Like Castel-Branco, Prosen and Fuller said they would not let their commitment to the workers wane as the strike wears on.  

 

 

 

""As long as they're struggling, we'll be there alongside them,"" Fuller said when asked how long he will stay involved. 

 

 

 

""Uh-huh,"" a nearby worker on strike said sarcastically. 

 

 

 

 

 

 

 

 

 

 

 

Support from the community in and outside Jefferson and a new sense of solidarity among the striking factory workers has bolstered their determination over the past eight months. While workers from the raw and finished sides of the plant were not allowed to cross into each other's departments and thus never mixed, they have now gotten a chance to know each other, Kitsembel said. Striker Tom Burns said the union tries to organize a solidarity dinner for the families every other week.  

 

 

 

""People you didn't see in the plant before now, you know them pretty well now,"" he said. 

 

 

 

Part of that sense of unity manifests in the act of shouting at the replacement workers every morning. The strikers divide their venom between the Tyson corporation and management, and the ""scabs.""  

 

 

 

A large portion of the replacement workers who drove up Thursday were minorities, and the strikers' shouting involved a lot of racial slurs. They yelled ""puta!""- Spanish for bitch-at cars of Hispanic girls that came in. ""You're a perfect example of what Tyson hires!"" one yelled at a black man driving through the gate. ""You fuckin' Puerto Rican shit!"" another yelled. 

 

 

 

Fuller has noticed similar racial comments in his previous trips, but he noted there are Hispanics on the picket line, and focusing on race issues distracts from the strikers' overall struggle. Historically, issues of racism benefit the corporate class by dividing workers amongst themselves instead of uniting them against the corporation, he said. 

 

 

 

""It's preying on people's differences to take away from things they have in common,"" Prosen added.  

 

 

 

Kitsembel concedes the majority of replacement workers are minorities, whereas most of the strikers are white. But she said strikers' animosity toward the replacements centers on the way they derail union efforts, not their ethnicity. 

 

 

 

""I don't consider it a racial thing at all,"" she said.  

 

 

 

 

 

 

 

 

 

 

 

Both parties walked away from negotiations last February and, when questioned, each said they are waiting for the other to come back to the table.  

 

 

 

""Nobody wants a strike,"" Tyson spokesperson Ed Nicholson said. ""Nobody wants the situation that is currently in place there, but the offer we made was made with an effort to keep the plant competitive."" 

 

 

 

But certain aspects of that offer were unacceptable to families, especially the change in health care benefits.

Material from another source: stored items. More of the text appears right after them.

Relaxed structures: Pt2Cu5

Films of Pt2Cu5 with (001) faces were cut to different thicknesses. Each has the bulk's composition, and bare surfaces. Indices refer to the conventional cell of the ordered crystal (C2/c). On the hexagonal axes of the simpler crystal in which Cu and Pt aren't told apart, (001) is of the type {11-23}. The in-plane lattice was held at the bulk's, and all atoms relaxed.

Pt2Cu5 (C2/c), relaxed in PBEsol:
{"group": "C2/c", "cell": {"a": 11.611, "b": 4.44, "c": 6.807, "beta": 92.95}, "sites": [["Cu", "4e", 0, 0.3238, 0.75], ["Cu", "8f", 0.1478, 0.327, 0.4629], ["Cu", "8f", 0.2142, 0.1706, 0.8169], ["Pt", "8f", 0.0759, 0.18, 0.105]]}

The (001) surface of Pt2Cu5 (C2/c), 6.8 Å film, relaxed in r2SCAN:
14
Lattice="6.2472 0.0025 0 -1.5924 4.1641 0 0 0 19.2946" pbc="T T F"
Cu 3.645 2.114 6.646
Pt -0.469 3.689 7.005
Cu 1.994 3.947 7.517
Cu 5.674 1.293 7.88
Cu 1.95 1.554 8.387
Pt 3.975 3.069 8.916
Cu 0.385 3.338 9.403
Cu 3.941 0.703 9.892
Pt 0.351 0.972 10.378
Cu 2.376 2.487 10.908
Cu 4.899 2.75 11.414
Cu 2.331 0.094 11.778
Pt 4.794 0.352 12.289
Cu 0.681 1.927 12.648

The (001) surface of Pt2Cu5 (C2/c), 6.8 Å film, relaxed in PBEsol:
14
Lattice="6.2157 0.0001 0 -1.586 4.1474 0 0 0 19.2946" pbc="T T F"
Cu 3.625 2.116 6.656
Pt -0.472 3.675 7.024
Cu 1.987 3.935 7.523
Cu 5.642 1.285 7.889
Cu 1.937 1.554 8.389
Pt 3.959 3.055 8.926
Cu 0.384 3.326 9.406
Cu 3.919 0.697 9.889
Pt 0.344 0.968 10.368
Cu 2.366 2.468 10.906
Cu 4.876 2.737 11.405
Cu 2.316 0.087 11.771
Pt 4.775 0.348 12.271
Cu 0.678 1.907 12.638

The (001) surface of Pt2Cu5 (C2/c), 10.2 Å film, relaxed in r2SCAN:
21
Lattice="6.2472 0.0025 0 -1.5924 4.1641 0 0 0 22.6939" pbc="T T F"
Cu 3.643 2.146 6.634
Pt -0.467 3.698 7.017
Cu 1.997 3.977 7.502
Cu 5.661 1.298 7.873
Cu 1.939 1.585 8.361
Pt 3.964 3.07 8.917
Cu 0.392 3.366 9.406
Cu 3.938 0.706 9.903
Pt 0.345 0.997 10.352
Cu 2.354 2.5 10.89
Cu 4.92 2.734 11.347
Cu 2.333 0.105 11.803
Pt 4.832 0.326 12.342
Cu 0.758 1.877 12.791
Cu 3.216 2.059 13.288
Pt -0.839 3.62 13.777
Cu 1.66 3.865 14.333
Cu 5.326 1.17 14.821
Cu 1.613 1.444 15.192
Pt 3.634 2.88 15.677
Cu 0.017 3.145 16.06

The (001) surface of Pt2Cu5 (C2/c), 10.2 Å film, relaxed in PBEsol:
21
Lattice="6.2157 0.0001 0 -1.586 4.1474 0 0 0 22.6939" pbc="T T F"
Cu 3.621 2.142 6.65
Pt -0.469 3.684 7.041
Cu 1.989 3.962 7.52
Cu 5.631 1.29 7.889
Cu 1.928 1.581 8.376
Pt 3.95 3.055 8.93
Cu 0.392 3.352 9.418
Cu 3.92 0.701 9.911
Pt 0.337 0.987 10.354
Cu 2.342 2.486 10.892
Cu 4.895 2.718 11.347
Cu 2.322 0.101 11.802
Pt 4.815 0.323 12.34
Cu 0.752 1.866 12.783
Cu 3.197 2.047 13.276
Pt -0.842 3.599 13.764
Cu 1.648 3.851 14.317
Cu 5.3 1.163 14.805
Cu 1.601 1.436 15.174
Pt 3.616 2.869 15.653
Cu 0.013 3.139 16.044

The (001) surface of Pt2Cu5 (C2/c), 13.6 Å film, relaxed in r2SCAN:
28
Lattice="6.2472 0.0025 0 -1.5924 4.1641 0 0 0 26.0933" pbc="T T F"
Cu 3.651 2.128 6.625
Pt -0.466 3.687 7.002
Cu 2 3.958 7.49
Cu 5.669 1.288 7.862
Cu 1.948 1.567 8.353
Pt 3.97 3.062 8.908
Cu 0.395 3.353 9.393
Cu 3.943 0.694 9.892
Pt 0.351 0.985 10.347
Cu 2.362 2.485 10.876
Cu 4.926 2.717 11.339
Cu 2.339 0.087 11.792
Pt 4.834 0.315 12.331
Cu 0.776 1.864 12.79
Cu 3.222 2.051 13.303
Pt -0.837 3.601 13.762
Cu 1.658 3.828 14.301
Cu 5.318 1.201 14.754
Cu 1.635 1.43 15.217
Pt 3.646 2.93 15.746
Cu 0.054 3.221 16.201
Cu 3.602 0.563 16.7
Pt 0.027 0.853 17.185
Cu 2.049 2.348 17.741
Cu 4.576 2.63 18.231
Cu 0.404 4.122 18.603
Pt 4.463 0.228 19.091
Cu 0.346 1.787 19.468

The (001) surface of Pt2Cu5 (C2/c), 13.6 Å film, relaxed in PBEsol:
28
Lattice="6.2157 0.0001 0 -1.586 4.1474 0 0 0 26.0933" pbc="T T F"
Cu 3.629 2.124 6.652
Pt -0.47 3.674 7.036
Cu 1.991 3.943 7.516
Cu 5.638 1.282 7.89
Cu 1.936 1.564 8.377
Pt 3.954 3.049 8.932
Cu 0.394 3.337 9.414
Cu 3.924 0.69 9.908
Pt 0.345 0.977 10.359
Cu 2.35 2.473 10.888
Cu 4.902 2.702 11.349
Cu 2.327 0.086 11.801
Pt 4.816 0.311 12.334
Cu 0.769 1.857 12.792
Cu 3.207 2.04 13.301
Pt -0.841 3.586 13.759
Cu 1.648 3.811 14.293
Cu 5.289 1.195 14.745
Cu 1.626 1.425 15.205
Pt 3.63 2.921 15.734
Cu 0.052 3.207 16.186
Cu 3.581 0.56 16.679
Pt 0.021 0.849 17.162
Cu 2.039 2.333 17.716
Cu 4.553 2.616 18.203
Cu 0.398 4.102 18.577
Pt 4.445 0.224 19.057
Cu 0.346 1.773 19.441

The (001) surface of Pt2Cu5 (C2/c), 17.0 Å film, relaxed in r2SCAN:
35
Lattice="6.2472 0.0025 0 -1.5924 4.1641 0 0 0 29.4926" pbc="T T F"
Cu 3.653 2.137 6.615
Pt -0.465 3.698 6.996
Cu 2.002 3.968 7.482
Cu 5.669 1.298 7.854
Cu 1.95 1.579 8.345
Pt 3.971 3.072 8.898
Cu 0.397 3.363 9.385
Cu 3.944 0.704 9.883
Pt 0.35 0.995 10.338
Cu 2.361 2.495 10.867
Cu 4.925 2.727 11.331
Cu 2.337 0.097 11.784
Pt 4.835 0.323 12.323
Cu 0.773 1.87 12.78
Cu 3.22 2.061 13.293
Pt -0.837 3.606 13.757
Cu 1.656 3.841 14.291
Cu 5.315 1.208 14.746
Cu 1.629 1.444 15.202
Pt 3.642 2.932 15.736
Cu 0.059 3.238 16.2
Cu 3.601 0.565 16.713
Pt 0.017 0.867 17.17
Cu 2.027 2.365 17.709
Cu 4.592 2.599 18.161
Cu 0.41 4.135 18.626
Pt 4.501 0.196 19.155
Cu 0.426 1.745 19.61
Cu 2.886 1.928 20.107
Pt -1.175 3.491 20.594
Cu 1.327 3.727 21.148
Cu 4.991 1.039 21.638
Cu 1.286 1.308 22.011
Pt 3.304 2.753 22.497
Cu -0.313 3.007 22.878

The (001) surface of Pt2Cu5 (C2/c), 17.0 Å film, relaxed in PBEsol:
35
Lattice="6.2157 0.0001 0 -1.586 4.1474 0 0 0 29.4926" pbc="T T F"
Cu 3.633 2.135 6.652
Pt -0.466 3.686 7.04
Cu 1.995 3.955 7.518
Cu 5.641 1.293 7.892
Cu 1.94 1.577 8.379
Pt 3.958 3.059 8.932
Cu 0.399 3.348 9.417
Cu 3.927 0.7 9.908
Pt 0.346 0.987 10.359
Cu 2.351 2.482 10.889
Cu 4.904 2.713 11.35
Cu 2.328 0.095 11.802
Pt 4.819 0.32 12.336
Cu 0.769 1.862 12.791
Cu 3.206 2.049 13.299
Pt -0.839 3.59 13.762
Cu 1.647 3.823 14.292
Cu 5.288 1.201 14.746
Cu 1.62 1.436 15.2
Pt 3.627 2.921 15.73
Cu 0.057 3.222 16.193
Cu 3.582 0.561 16.701
Pt 0.009 0.857 17.157
Cu 2.014 2.352 17.691
Cu 4.565 2.583 18.143
Cu 0.405 4.115 18.604
Pt 4.482 0.191 19.134
Cu 0.42 1.736 19.584
Cu 2.867 1.915 20.076
Pt -1.177 3.472 20.561
Cu 1.315 3.714 21.114
Cu 4.963 1.034 21.601
Cu 1.273 1.302 21.974
Pt 3.286 2.744 22.452
Cu -0.319 3 22.84

Relaxed structures: Sr2GeO4

Hydrostatic pressure was applied to Sr2GeO4. The atoms and the lattice relaxed at each pressure.

Sr2GeO4 (P21/m), relaxed in vdW-DF3-opt1 (Quantum ESPRESSO):
{"group": "P2_1/m", "cell": {"a": 5.71, "b": 5.783, "c": 6.93, "beta": 109.45}, "sites": [["Ge", "2e", 0.249, 0.75, 0.7973], ["O", "2e", 0.4171, 0.75, 0.0641], ["O", "2e", 0.4485, 0.75, 0.6495], ["O", "4f", 0.0378, 0.5138, 0.74], ["Sr", "2e", 0.1864, 0.25, 0.0335], ["Sr", "2e", 0.2898, 0.25, 0.5703]]}

Sr2GeO4 (P21/m), relaxed in r2SCAN+D3(BJ)-ATM (our DFT code):
{"group": "P2_1/m", "cell": {"a": 5.708, "b": 5.816, "c": 6.942, "beta": 109.44}, "sites": [["Ge", "2e", 0.2494, 0.75, 0.7974], ["O", "2e", 0.415, 0.75, 0.0616], ["O", "2e", 0.4488, 0.75, 0.6523], ["O", "4f", 0.0412, 0.5162, 0.7404], ["Sr", "2e", 0.1846, 0.25, 0.0317], ["Sr", "2e", 0.291, 0.25, 0.5706]]}

Sr2GeO4 (P21/m), relaxed in WC (SIESTA):
{"group": "P2_1/m", "cell": {"a": 5.737, "b": 5.745, "c": 6.943, "beta": 109.36}, "sites": [["Ge", "2e", 0.2499, 0.75, 0.7984], ["O", "2e", 0.4194, 0.75, 0.0662], ["O", "2e", 0.4482, 0.75, 0.6478], ["O", "4f", 0.0357, 0.5121, 0.74], ["Sr", "2e", 0.1884, 0.25, 0.036], ["Sr", "2e", 0.2867, 0.25, 0.5694]]}

Sr2GeO4 (P21/m), at 2 GPa, relaxed in r2SCAN (our DFT code):
{"group": "P2_1/m", "cell": {"a": 5.671, "b": 5.756, "c": 6.934, "beta": 109.64}, "sites": [["Ge", "2e", 0.2458, 0.75, 0.7955], ["O", "2e", 0.4112, 0.75, 0.0608], ["O", "2e", 0.4466, 0.75, 0.6512], ["O", "4f", 0.0367, 0.514, 0.7382], ["Sr", "2e", 0.1854, 0.25, 0.032], ["Sr", "2e", 0.2938, 0.25, 0.5714]]}

Sr2GeO4 (P21/m), at 2 GPa, relaxed in PBEsol (our DFT code):
{"group": "P2_1/m", "cell": {"a": 5.662, "b": 5.724, "c": 6.881, "beta": 109.54}, "sites": [["Ge", "2e", 0.2481, 0.75, 0.7969], ["O", "2e", 0.4169, 0.75, 0.0646], ["O", "2e", 0.4481, 0.75, 0.6489], ["O", "4f", 0.0361, 0.5126, 0.7392], ["Sr", "2e", 0.1866, 0.25, 0.0337], ["Sr", "2e", 0.2907, 0.25, 0.5705]]}

Sr2GeO4 (P21/m), at 2 GPa, relaxed in vdW-DF3-opt1 (Quantum ESPRESSO):
{"group": "P2_1/m", "cell": {"a": 5.648, "b": 5.683, "c": 6.918, "beta": 109.74}, "sites": [["Ge", "2e", 0.2428, 0.75, 0.7942], ["O", "2e", 0.4103, 0.75, 0.0628], ["O", "2e", 0.4446, 0.75, 0.6477], ["O", "4f", 0.0302, 0.5101, 0.7365], ["Sr", "2e", 0.1882, 0.25, 0.0342], ["Sr", "2e", 0.2947, 0.25, 0.5717]]}

Sr2GeO4 (P21/m), at 2 GPa, relaxed in r2SCAN+D3(BJ)-ATM (our DFT code):
{"group": "P2_1/m", "cell": {"a": 5.646, "b": 5.72, "c": 6.93, "beta": 109.76}, "sites": [["Ge", "2e", 0.2435, 0.75, 0.7942], ["O", "2e", 0.4085, 0.75, 0.0602], ["O", "2e", 0.4455, 0.75, 0.6507], ["O", "4f", 0.0338, 0.5127, 0.7368], ["Sr", "2e", 0.1857, 0.25, 0.0321], ["Sr", "2e", 0.2958, 0.25, 0.5719]]}

Sr2GeO4 (P21/m), at 2 GPa, relaxed in WC (SIESTA):
{"group": "P2_1/m", "cell": {"a": 5.681, "b": 5.648, "c": 6.927, "beta": 109.62}, "sites": [["Ge", "2e", 0.2442, 0.75, 0.7954], ["O", "2e", 0.4129, 0.75, 0.065], ["O", "2e", 0.4442, 0.75, 0.6457], ["O", "4f", 0.0289, 0.5084, 0.7368], ["Sr", "2e", 0.1906, 0.25, 0.037], ["Sr", "2e", 0.2909, 0.25, 0.5705]]}

Sr2GeO4 (P21/m), at 4 GPa, relaxed in r2SCAN (our DFT code):
{"group": "P2_1/m", "cell": {"a": 5.608, "b": 5.673, "c": 6.927, "beta": 109.96}, "sites": [["Ge", "2e", 0.2402, 0.75, 0.7923], ["O", "2e", 0.4048, 0.75, 0.0592], ["O", "2e", 0.4441, 0.75, 0.6501], ["O", "4f", 0.0297, 0.5109, 0.7346], ["Sr", "2e", 0.186, 0.25, 0.0318], ["Sr", "2e", 0.299, 0.25, 0.5729]]}

Sr2GeO4 (P21/m), at 4 GPa, relaxed in PBEsol (our DFT code):
{"group": "P2_1/m", "cell": {"a": 5.605, "b": 5.633, "c": 6.87, "beta": 109.83}, "sites": [["Ge", "2e", 0.2425, 0.75, 0.7939], ["O", "2e", 0.4107, 0.75, 0.0633], ["O", "2e", 0.4447, 0.75, 0.6472], ["O", "4f", 0.0292, 0.5092, 0.7359], ["Sr", "2e", 0.1881, 0.25, 0.0343], ["Sr", "2e", 0.2952, 0.25, 0.5717]]}

Sr2GeO4 (P21/m), at 4 GPa, relaxed in vdW-DF3-opt1 (Quantum ESPRESSO):
{"group": "P2_1/m", "cell": {"a": 5.581, "b": 5.604, "c": 6.913, "beta": 110.07}, "sites": [["Ge", "2e", 0.2367, 0.75, 0.7908], ["O", "2e", 0.4034, 0.75, 0.0609], ["O", "2e", 0.4423, 0.75, 0.6468], ["O", "4f", 0.0228, 0.5069, 0.7327], ["Sr", "2e", 0.1887, 0.25, 0.0337], ["Sr", "2e", 0.3005, 0.25, 0.5735]]}

Sr2GeO4 (P21/m), at 4 GPa, relaxed in r2SCAN+D3(BJ)-ATM (our DFT code):
{"group": "P2_1/m", "cell": {"a": 5.581, "b": 5.642, "c": 6.925, "beta": 110.09}, "sites": [["Ge", "2e", 0.2379, 0.75, 0.7909], ["O", "2e", 0.4021, 0.75, 0.0584], ["O", "2e", 0.4434, 0.75, 0.6498], ["O", "4f", 0.0267, 0.5096, 0.7331], ["Sr", "2e", 0.1859, 0.25, 0.0315], ["Sr", "2e", 0.3014, 0.25, 0.5737]]}

Sr2GeO4 (P21/m), at 4 GPa, relaxed in WC (SIESTA):
{"group": "P2_1/m", "cell": {"a": 5.624, "b": 5.567, "c": 6.916, "beta": 109.87}, "sites": [["Ge", "2e", 0.239, 0.75, 0.7925], ["O", "2e", 0.4068, 0.75, 0.0637], ["O", "2e", 0.4415, 0.75, 0.6444], ["O", "4f", 0.0226, 0.5053, 0.7337], ["Sr", "2e", 0.1916, 0.25, 0.0373], ["Sr", "2e", 0.2954, 0.25, 0.5718]]}

Sr2GeO4 (P21/m), at 6 GPa, relaxed in r2SCAN (our DFT code):
{"group": "P2_1/m", "cell": {"a": 5.541, "b": 5.604, "c": 6.928, "beta": 110.3}, "sites": [["Ge", "2e", 0.2346, 0.75, 0.7888], ["O", "2e", 0.398, 0.75, 0.0571], ["O", "2e", 0.4428, 0.75, 0.6498], ["O", "4f", 0.0226, 0.508, 0.7307], ["Sr", "2e", 0.1855, 0.25, 0.0306], ["Sr", "2e", 0.3052, 0.25, 0.5752]]}

Sr2GeO4 (P21/m), at 6 GPa, relaxed in PBEsol (our DFT code):
{"group": "P2_1/m", "cell": {"a": 5.541, "b": 5.56, "c": 6.868, "beta": 110.14}, "sites": [["Ge", "2e", 0.237, 0.75, 0.7906], ["O", "2e", 0.4041, 0.75, 0.0614], ["O", "2e", 0.4429, 0.75, 0.6465], ["O", "4f", 0.0222, 0.5062, 0.7322], ["Sr", "2e", 0.1882, 0.25, 0.0336], ["Sr", "2e", 0.3007, 0.25, 0.5736]]}

Sr2GeO4 (P21/m), at 6 GPa, relaxed in vdW-DF3-opt1 (Quantum ESPRESSO):
{"group": "P2_1/m", "cell": {"a": 5.511, "b": 5.543, "c": 6.915, "beta": 110.42}, "sites": [["Ge", "2e", 0.2313, 0.75, 0.7872], ["O", "2e", 0.3968, 0.75, 0.0587], ["O", "2e", 0.4417, 0.75, 0.6469], ["O", "4f", 0.0159, 0.5042, 0.7288], ["Sr", "2e", 0.1877, 0.25, 0.0321], ["Sr", "2e", 0.3069, 0.25, 0.576]]}

Sr2GeO4 (P21/m), at 6 GPa, relaxed in r2SCAN+D3(BJ)-ATM (our DFT code):
{"group": "P2_1/m", "cell": {"a": 5.506, "b": 5.578, "c": 6.933, "beta": 110.48}, "sites": [["Ge", "2e", 0.2318, 0.75, 0.7869], ["O", "2e", 0.3947, 0.75, 0.0558], ["O", "2e", 0.4427, 0.75, 0.6501], ["O", "4f", 0.0192, 0.5067, 0.7287], ["Sr", "2e", 0.1848, 0.25, 0.0296], ["Sr", "2e", 0.3088, 0.25, 0.5765]]}

Sr2GeO4 (P21/m), at 6 GPa, relaxed in WC (SIESTA):
{"group": "P2_1/m", "cell": {"a": 5.564, "b": 5.504, "c": 6.911, "beta": 110.13}, "sites": [["Ge", "2e", 0.234, 0.75, 0.7894], ["O", "2e", 0.4008, 0.75, 0.0619], ["O", "2e", 0.44, 0.75, 0.6438], ["O", "4f", 0.0165, 0.5025, 0.7304], ["Sr", "2e", 0.1918, 0.25, 0.0367], ["Sr", "2e", 0.3004, 0.25, 0.5737]]}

Kitsembel and Burns said that was their major point of contention with the offer. Kitsembel's family was covered under her insurance when she worked at Tyson, and now her husband's insurance covers some, but one of her children has no insurance. Burns' four children are covered under the state's Badger Care program, but he and his wife do not qualify, he said. 

 

 

 

Nicholson said Tyson made a better offer than the average blue collar worker receives. Tyson pays 70 to 75 percent of employees' health care package, and while the average American worker has to pay $208 a month for their share in a family health plan, Jefferson workers were offered a basic family plan for $117 a month, he said. But Peters said that plan does not include certain simple benefits, like mammograms. The union realizes health care costs have gone up, and they were willing to pay more, but ""we just want something we can use,"" he said. 

 

 

 

Faced with what they see as no alternative, the workers will continue to picket as the weather turns colder and snow covers the ground. When asked how the conflict could finally be resolved, Peters did not have much in the way of solutions. 

 

 

 

""We're willing to meet any time,"" he said. 

 

 

 

Nicholson did not have much either. 

 

 

 

""We have not received any calls from the union requesting that we go back to the bargaining table,"" he said.